Indiana has steadily decreased the amount of funding for Ball State in the past five academic years.
In the 2010-2011 year, 40 percent of Ball State’s budget was funded by the state. This year, state funding is 36 percent. However, the overall budget has grown 2.9 percent this year.
Michael Hicks, professor of economics and business research, said the amount of money that states give to universities is a legislative decision made by a formula maintained by the Indiana Commission of Higher Education. They look at how much money has been spent in past years, how much flexibility universities have in raising tuition and how much money the state has to give.
“If tax revenues are up, that usually means additional money for the state or universities. If tax revenues are down, maybe not,” Hicks said. “It’s not the cost of education that’s going up, it’s that the state is bearing a lower share. So, public schools are going to be more like private universities in the sense that the majority of income is going to come from students and research.”
As a result of the decreases, Ball State has had to make changes to where money comes from to keep tuition low for students. The university gets all of its money from state appropriations, students and tuition, and a small amount of other revenues, including contracts and grants.
Bernard Hannon, associate vice president of business affairs and assistant treasurer, said when many universities lose state funding, they push off those extra costs on the students and raise tuition.

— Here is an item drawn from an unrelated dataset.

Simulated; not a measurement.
{"formula": "UAs2", "space_group": "Pnma", "property": "plasma frequency and Fermi velocity", "method": {"name": "r²SCAN", "program": "The DFT code and BoltzTraP2 26.3.1", "known_error": "In our tests on 28 metals, its plasma frequencies missed the measured ones by 13% in the median and were mostly too high, most of all in the magnets Fe and FeSn, at 1.7 and 2.6 times the measured."}, "notes": ["BoltzTraP2 interpolated the bands from 2400 irreducible k-points. The sums over the Fermi surface are at 300 K, without spin–orbit coupling. The plasma frequency is Drude's, unscreened. All electrons are taken to have one mean free path λ, which isn't calculated. Correlations that make electrons heavier are left out.", "In reality an actinide's 5f bands are much changed by spin–orbit coupling and by correlation, which are left out, so these figures are only a rough guide wherever those bands reach the Fermi level.", "These are the figures of the magnetic order that is given, and can change much with that order.", "The remaining notes are on the crystal's structure and ground state.", "A real form can lie above another if it is made at high pressure or temperature. DFT can also misrank two forms, as r²SCAN puts rutile above anatase, and hcp Co above bcc.", "A partly filled 5f shell has several states in r²SCAN, and a calculation can end in one that is up to 0.1 eV per atom above the lowest, with another gap and another ranking of the magnetic orders. In our tests, r²SCAN's volumes for metals with moments on uranium ran from 4% too small to 7% too large.", "DFT can miss strong correlation in the 5f bands of uranium, so the real states at the Fermi level may be quite different.", "r²SCAN can give a metal moments that are too large, or that the real one lacks, and can choose the wrong order."], "caution": "The crystal's structure or ground state is in some doubt; see the notes after the results.", "values": {"plasma_frequency_eV": 1.27, "rms_fermi_velocity_1e5_m_per_s": 2.08, "resistivity_times_mean_free_path_1e-16_ohm_m2": 71.9, "lowest_plasma_frequency_eV": 1.08, "highest_plasma_frequency_eV": 1.47, "resistivity_times_mean_free_path_along_best_axis_1e-16_ohm_m2": 59.4, "resistivity_times_mean_free_path_along_worst_axis_1e-16_ohm_m2": 85.3, "spin_polarisation_of_current_percent": 17}, "structure": {"cell": {"a": 7.136, "b": 3.899, "c": 9.559}, "sites": [["U", "4c", 0.1956, 0.25, 0.1443], ["As", "4c", 0.1085, 0.25, 0.8314], ["As", "4c", 0.1028, 0.25, 0.4522]], "relaxed_in": "r²SCAN", "starting_structure": "a calculated one from the Materials Project"}, "ground_state": {"method": "r²SCAN", "program": "dft", "energy_above_hull_meV_per_atom": 40, "magnetic_order": "ferromagnetic"}, "notes_on_the_results": {"notes": ["The plasma frequency is 1.47 eV along b, 1.23 along a and 1.08 along c, with a root mean square of 1.27.", "The resistivity times λ is 59.4 × 10⁻¹⁶ Ω m² along b, 76.1 along a and 85.3 along c, with a harmonic mean of 71.9.", "The mean plasma frequency is 0.97 eV for the majority spin and 0.82 eV for the minority spin, which add in squares. In these sums the two spins have 0.26 and 0.06 states per eV and atom, with root-mean-square velocities of 1.77 and 3.02 × 10⁵ m/s. With one relaxation time, the current's spin polarisation is 17%, in favour of the majority spin.", "The remaining notes are on the crystal's structure and ground state.", "The crystal lies 40 meV per atom above another structure of this formula, a measured one (COD 1541347) in space group P4/nmm.", "The ground state's moments on uranium are the spins alone, without the orbital moments that spin–orbit coupling brings. The real moments on uranium, and their order, may be quite different, and in many such metals they vanish."]}, "run_times": {"this_property": ["r²SCAN single point with band energies, 14 runs (12 atoms, 448 k-points, spin-polarised): from 1.9 min (bands at 462 k-points) to 5.7 min (bands at 480 k-points) on 16 vCPUs, summing to 47 min.", "BoltzTraP2, band interpolation and Boltzmann transport, 5 runs (12 atoms): from 3 s (19 bands, 60 irreducible k-points) to 53 s (21 bands, 2,400 irreducible k-points) on 4 vCPUs (AMD EPYC), summing to 82 s.", "Together these used 13 vCPU-hours."]}}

“We’ve tried to be very judicious at Ball State to make sure we’re not replacing every dollar we lose from the state with student dollars,” Hannon said.
Tuition has gone up two percent in the past two years.
“We’ve tried to be very careful about pushing the cost off on students and families, we’re trying to have some fair sharing of the burden,” Hannon said.
But because of this, Hannon said there is less money for the university to do what it needs to do.
“We have less money for immersive learning, less money for faculty, less money for library materials and so on,” he said.
The university sets aside extra money for faculty, since it takes good faculty to teach good students and make their educational experience the best it can be, Hannon said.
He said Ball State only pays for seven professional staff personnel employees for every 10 at other universities.
“So, as we compete for the best faculty members with all the other colleges around the Midwest and the country and the world, we have less money to pay them, so it makes our job much more difficult getting the people we’d like to have here,” Hannon said.
To save money, the university tries to spend less on some expenses, like utilities.
“We have to have light and heat and things, but we don’t want to spend more than we have to,” Hannon said. “Because whether you have a dollar or 90 cents, you’re still lit, you still have heat. And so by trying to eliminate or reduce those administrative expenses, we’ve put money into the educational side of the university.”